» **Text passage**:
::::::
I debug it and the array of index fills with the correct index but when i return the pointer and tried to print it, just get blank

#include <stdlib.h>
#include <string.h>

#define AUX_LENGTH 1000

char* find_sub_string(char *source,char *sub_string);

int main()
{
    char text[]="yesterday i was walking";
    char find[]="e";

    printf("%s \n",find_sub_string(text,find));

    return 0;
}

/*!
 *Function to find the index of a substring in a source string
 @param *source string source to search
 @param *sub_string substring to find
 @return result returns the indexs of the found subtring
 @return NULL in case not found or subtring bigest than source string
*/

char* find_sub_string(char *source,char *sub_string)
{
    size_t l_source=strlen(source);
    size_t l_sub_string=strlen(sub_string);

    if(l_sub_string>l_source)
::::::
» **Assignment**: In the post about the C substring function, what value is AUX_LENGTH defined as?

» **Data**:
::::::
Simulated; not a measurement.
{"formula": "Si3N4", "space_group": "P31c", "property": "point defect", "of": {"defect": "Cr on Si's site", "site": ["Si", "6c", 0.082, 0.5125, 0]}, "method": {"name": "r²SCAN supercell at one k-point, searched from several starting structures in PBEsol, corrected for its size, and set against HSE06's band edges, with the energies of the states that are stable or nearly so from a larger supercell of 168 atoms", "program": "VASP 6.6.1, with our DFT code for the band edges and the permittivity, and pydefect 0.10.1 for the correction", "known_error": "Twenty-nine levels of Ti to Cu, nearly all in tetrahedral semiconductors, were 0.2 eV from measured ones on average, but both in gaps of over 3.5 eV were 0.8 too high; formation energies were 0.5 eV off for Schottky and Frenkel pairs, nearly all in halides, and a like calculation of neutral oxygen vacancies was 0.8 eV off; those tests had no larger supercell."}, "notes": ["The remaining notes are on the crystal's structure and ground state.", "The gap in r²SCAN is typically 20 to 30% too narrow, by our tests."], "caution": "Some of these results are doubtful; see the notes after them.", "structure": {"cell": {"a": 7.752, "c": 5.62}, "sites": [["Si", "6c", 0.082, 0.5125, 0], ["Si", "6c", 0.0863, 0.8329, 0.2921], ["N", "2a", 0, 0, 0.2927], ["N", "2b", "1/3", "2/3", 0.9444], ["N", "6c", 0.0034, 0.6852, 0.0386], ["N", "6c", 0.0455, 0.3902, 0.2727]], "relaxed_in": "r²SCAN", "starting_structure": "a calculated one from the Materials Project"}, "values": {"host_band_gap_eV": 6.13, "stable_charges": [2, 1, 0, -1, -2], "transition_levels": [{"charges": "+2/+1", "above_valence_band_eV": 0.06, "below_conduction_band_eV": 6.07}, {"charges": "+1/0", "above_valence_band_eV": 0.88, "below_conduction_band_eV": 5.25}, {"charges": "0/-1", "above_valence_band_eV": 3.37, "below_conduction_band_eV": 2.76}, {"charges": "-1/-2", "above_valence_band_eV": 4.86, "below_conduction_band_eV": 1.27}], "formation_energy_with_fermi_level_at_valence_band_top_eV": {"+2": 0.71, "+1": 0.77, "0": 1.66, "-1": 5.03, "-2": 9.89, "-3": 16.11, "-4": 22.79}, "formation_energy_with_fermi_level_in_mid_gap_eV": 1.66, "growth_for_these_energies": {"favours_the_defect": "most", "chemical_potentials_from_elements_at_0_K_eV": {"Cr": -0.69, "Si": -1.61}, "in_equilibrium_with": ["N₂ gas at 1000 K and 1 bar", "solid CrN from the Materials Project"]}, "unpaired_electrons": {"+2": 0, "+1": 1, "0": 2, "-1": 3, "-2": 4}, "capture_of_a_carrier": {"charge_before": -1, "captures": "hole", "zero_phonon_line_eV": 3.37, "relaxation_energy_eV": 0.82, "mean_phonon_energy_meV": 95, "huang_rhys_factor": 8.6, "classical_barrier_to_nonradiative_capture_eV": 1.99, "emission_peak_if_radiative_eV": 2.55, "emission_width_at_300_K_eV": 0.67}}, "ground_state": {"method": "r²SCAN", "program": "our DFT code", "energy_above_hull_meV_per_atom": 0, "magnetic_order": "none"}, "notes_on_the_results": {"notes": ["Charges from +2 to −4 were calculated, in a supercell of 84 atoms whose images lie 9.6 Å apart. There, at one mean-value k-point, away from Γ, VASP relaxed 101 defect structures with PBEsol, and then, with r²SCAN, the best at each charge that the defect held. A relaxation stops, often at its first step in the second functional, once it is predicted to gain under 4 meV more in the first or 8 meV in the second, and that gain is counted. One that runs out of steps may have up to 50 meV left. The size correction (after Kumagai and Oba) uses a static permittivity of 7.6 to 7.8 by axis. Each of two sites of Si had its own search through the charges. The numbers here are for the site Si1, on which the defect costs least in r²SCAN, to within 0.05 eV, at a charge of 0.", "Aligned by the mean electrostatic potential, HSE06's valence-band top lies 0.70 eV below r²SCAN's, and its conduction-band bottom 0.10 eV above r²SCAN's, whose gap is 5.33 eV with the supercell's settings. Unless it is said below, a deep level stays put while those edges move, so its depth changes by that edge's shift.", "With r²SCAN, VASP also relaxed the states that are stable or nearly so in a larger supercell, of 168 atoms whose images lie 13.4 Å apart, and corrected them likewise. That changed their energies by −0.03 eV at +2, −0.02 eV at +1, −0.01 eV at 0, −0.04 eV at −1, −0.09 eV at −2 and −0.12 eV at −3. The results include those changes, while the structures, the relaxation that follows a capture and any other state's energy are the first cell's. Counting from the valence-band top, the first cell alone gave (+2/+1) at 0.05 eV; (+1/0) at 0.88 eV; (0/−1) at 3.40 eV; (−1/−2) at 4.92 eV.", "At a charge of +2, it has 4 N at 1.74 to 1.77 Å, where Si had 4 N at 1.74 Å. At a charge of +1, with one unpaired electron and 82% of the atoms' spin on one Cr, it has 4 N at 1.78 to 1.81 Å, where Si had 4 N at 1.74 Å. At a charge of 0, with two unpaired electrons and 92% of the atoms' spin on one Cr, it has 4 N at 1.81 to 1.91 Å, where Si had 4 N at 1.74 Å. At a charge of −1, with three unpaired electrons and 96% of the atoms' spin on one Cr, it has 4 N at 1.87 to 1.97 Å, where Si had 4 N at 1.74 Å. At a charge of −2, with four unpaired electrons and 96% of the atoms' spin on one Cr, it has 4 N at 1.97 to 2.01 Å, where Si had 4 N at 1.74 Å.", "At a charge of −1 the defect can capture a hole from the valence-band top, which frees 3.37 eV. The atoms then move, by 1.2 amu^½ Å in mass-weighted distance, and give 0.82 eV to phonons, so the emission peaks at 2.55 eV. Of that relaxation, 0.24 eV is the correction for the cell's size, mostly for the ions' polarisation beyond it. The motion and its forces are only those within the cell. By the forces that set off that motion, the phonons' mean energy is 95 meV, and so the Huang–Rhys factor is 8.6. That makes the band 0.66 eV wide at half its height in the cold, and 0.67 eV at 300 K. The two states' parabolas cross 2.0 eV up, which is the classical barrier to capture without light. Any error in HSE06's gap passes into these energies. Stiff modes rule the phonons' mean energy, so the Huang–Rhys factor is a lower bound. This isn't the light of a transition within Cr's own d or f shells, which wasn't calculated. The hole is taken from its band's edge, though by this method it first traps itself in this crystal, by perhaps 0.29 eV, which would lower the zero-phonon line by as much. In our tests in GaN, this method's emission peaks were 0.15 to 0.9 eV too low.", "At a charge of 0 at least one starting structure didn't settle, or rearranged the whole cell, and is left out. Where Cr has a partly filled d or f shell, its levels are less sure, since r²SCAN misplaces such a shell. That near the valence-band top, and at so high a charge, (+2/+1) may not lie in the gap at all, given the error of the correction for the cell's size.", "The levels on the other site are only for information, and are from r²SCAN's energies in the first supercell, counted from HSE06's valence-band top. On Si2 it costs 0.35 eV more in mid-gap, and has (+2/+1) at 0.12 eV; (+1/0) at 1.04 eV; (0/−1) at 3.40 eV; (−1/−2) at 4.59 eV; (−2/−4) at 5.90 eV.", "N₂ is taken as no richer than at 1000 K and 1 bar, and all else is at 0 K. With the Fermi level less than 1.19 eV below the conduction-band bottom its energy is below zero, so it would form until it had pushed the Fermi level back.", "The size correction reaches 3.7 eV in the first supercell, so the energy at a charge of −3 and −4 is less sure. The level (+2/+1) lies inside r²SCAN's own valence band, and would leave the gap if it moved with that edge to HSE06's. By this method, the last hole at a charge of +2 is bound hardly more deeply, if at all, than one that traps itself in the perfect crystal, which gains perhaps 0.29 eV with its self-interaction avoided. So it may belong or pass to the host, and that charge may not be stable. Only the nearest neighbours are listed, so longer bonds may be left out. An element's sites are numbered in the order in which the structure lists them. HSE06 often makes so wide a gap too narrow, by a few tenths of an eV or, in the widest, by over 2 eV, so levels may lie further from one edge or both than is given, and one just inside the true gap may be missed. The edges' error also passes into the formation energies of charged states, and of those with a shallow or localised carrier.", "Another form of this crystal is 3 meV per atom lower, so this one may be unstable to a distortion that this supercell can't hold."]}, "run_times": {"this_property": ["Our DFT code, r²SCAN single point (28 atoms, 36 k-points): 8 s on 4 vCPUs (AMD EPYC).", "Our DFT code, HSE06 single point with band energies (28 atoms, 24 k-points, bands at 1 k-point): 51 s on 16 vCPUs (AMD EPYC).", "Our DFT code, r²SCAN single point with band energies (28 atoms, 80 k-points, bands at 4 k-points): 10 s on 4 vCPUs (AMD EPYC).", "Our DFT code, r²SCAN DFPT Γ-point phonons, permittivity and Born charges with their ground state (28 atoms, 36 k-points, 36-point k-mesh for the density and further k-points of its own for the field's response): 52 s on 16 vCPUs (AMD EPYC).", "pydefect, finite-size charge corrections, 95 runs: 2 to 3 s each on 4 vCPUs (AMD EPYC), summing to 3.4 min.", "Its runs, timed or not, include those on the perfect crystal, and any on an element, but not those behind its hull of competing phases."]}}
::::::
» **Task result**: 1000